To younger philosophers in 1973, Ayer appeared quite old-fashioned philosophically. So too, though to a lesser extent, did Strawson. The underlying reason was in large part their relation to modern formal logic in philosophy. Officially, Ayer was for it and Strawson against it, but neither of them knew much about it. They had received their philosophical education at a time when such logic did not loom large in Oxford... The effect of Ayer and Strawson’s lack of facility with modern formal logic was that they were poorly placed to deal with the new wave of philosophy of language sweeping across the Atlantic, led by Kripke and Lewis...
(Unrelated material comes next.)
DFT (PBEsol) gives the (101̄0) surface plane of Ga₂Ti₆As in P6̄2m, #189 (18.1 Å film) a calculated band gap of 0.00 eV. DFT (r2SCAN) predicts that Zr substituting for Sc in Sc3RhPt3 in R-3 (16.7% Zr) has an a of 12.25 Å, a c of 5.555 Å, an average distance from the dopant site to its 8 nearest neighbors of 2.786 Å and a relative variation of the volume per atom of 0.869 %. r2SCAN+SOC predicts that Sc substituting for Ta (Sc_{Ta}) (14-fold site) in VTa₈ in I4/mmm, #139 (1 in 24) has a D(E) averaged from about 0.4 eV below to about 0.4 eV above EF of 1.367 states/eV per atom. DFT (r2SCAN) gives a neutral vacancy on the Al sublattice (V_{Al}) (4-fold site) in Al₃ZnBa in I4mm, #107 (45-atom cell) a D(E) averaged from about 0.4 eV below to about 0.4 eV above EF of 0.332 states/eV per atom. mBEEF gives RbTlIn2I3Cl in Pm (remark: doubtful: the cell and its end members may not have kept one structure) an alloy formation enthalpy from the P2/m parent compounds RbTlIn₂I₄ and RbTlIn₂Cl₄ of 11.80 meV atom⁻¹. DFT (r2SCAN) gives Ge substituting for Mn (Ge_{Mn}) in Al₆Mn in Cmcm, #63 (1 in 6) an a of 7.501 Å, a cell parameter along the b axis of 6.541 Å, a c of 8.697 Å, an average distance from the dopant site to its 10 nearest neighbors of 2.700 Å and a relative variation of the volume per atom of 1.989 %. AM05 gives the (11-20) surface of MgHg2Zn2Te5 in R3m (6.7 Å film) a calculated Eg (direct) of 1.631 eV. r2SCAN+SOC predicts that As substituting for Cu (As_{Cu}) in Al₃Cu₂ in P3̄m1, #164 (1 in 12) (remark: doubtful) has a substitution energy E_sub of 1.49 eV. vdW-DF3-opt1 predicts that the (100) surface of MgLaRhSi2 in I-4m2 (10.3 Å film) has a D(E) averaged from about 0.2 eV below to about 0.2 eV above EF of 0.609 states/eV per atom. HISS gives the (110) surface plane of CoIr₂Ru in P4/mmm, #123 (3.8 Å film) a calculated band gap of 0.00 eV. DFT (PBEsol) gives a slab cut parallel to the (110) plane of PdIrNb₂ (about 8 Å thick, with Ta for the outermost Nb) a WF of 4.43 eV. DFT (PBEsol) gives the (101) surface plane of ZnCu₂I₄ in I4̄2m, #121 (21.3 Å film) an ionization energy of 5.20 eV. DFT (PBEsol) gives the (112̄0) surface plane of BaSiF₆ in R3̄m, #166 (10.8 Å film) a γ_surf of 0.26 J/m^2. DFT (PBEsol) gives the (101̄0) surface plane of Ca₂SrTe₃ in P3̄m1, #164 (11.8 Å film) a calculated Eg (direct) of 0.725 eV. hybrid DFT (HSE06) gives Ir substituting for Ga (Ir_{Ga}) in hexagonal GaP (1 in 18) a calculated ε(lowest unoccupied) − ε(highest occupied) of 0.000 eV. hybrid DFT (HSE06) gives the (101̄0) surface plane of Ga₃PtNb₂ in P6₃/mmc, #194 (8.9 Å film) (remark: doubtful: it includes the strain energy of another functional's geometry) a γ_surf of 1.80 J/m^2.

日常用語學派 直頭係俾 formal semantics 取代:
Strawson was much more of a philosopher of language than Ayer, but even his perception of new wave philosophy of language was distorted by the old-fashioned lens of an exaggerated contrast between, in effect, ordinary language philosophy attentive to speakers’ actual use of natural language in all its complexity and ideal language philosophy trying to project the simple logical structure of a formal language onto natural language, in abstraction from its speakers, with Procrustean effect (Strawson 1971). What he never properly appreciated was the new wave conception of the two projects as mutually complementary rather than in competition, so that interpreting a natural language in terms of a comparatively simple formal truth-conditional semantics would make the best sense of the complexities of speakers’ actual use of the language.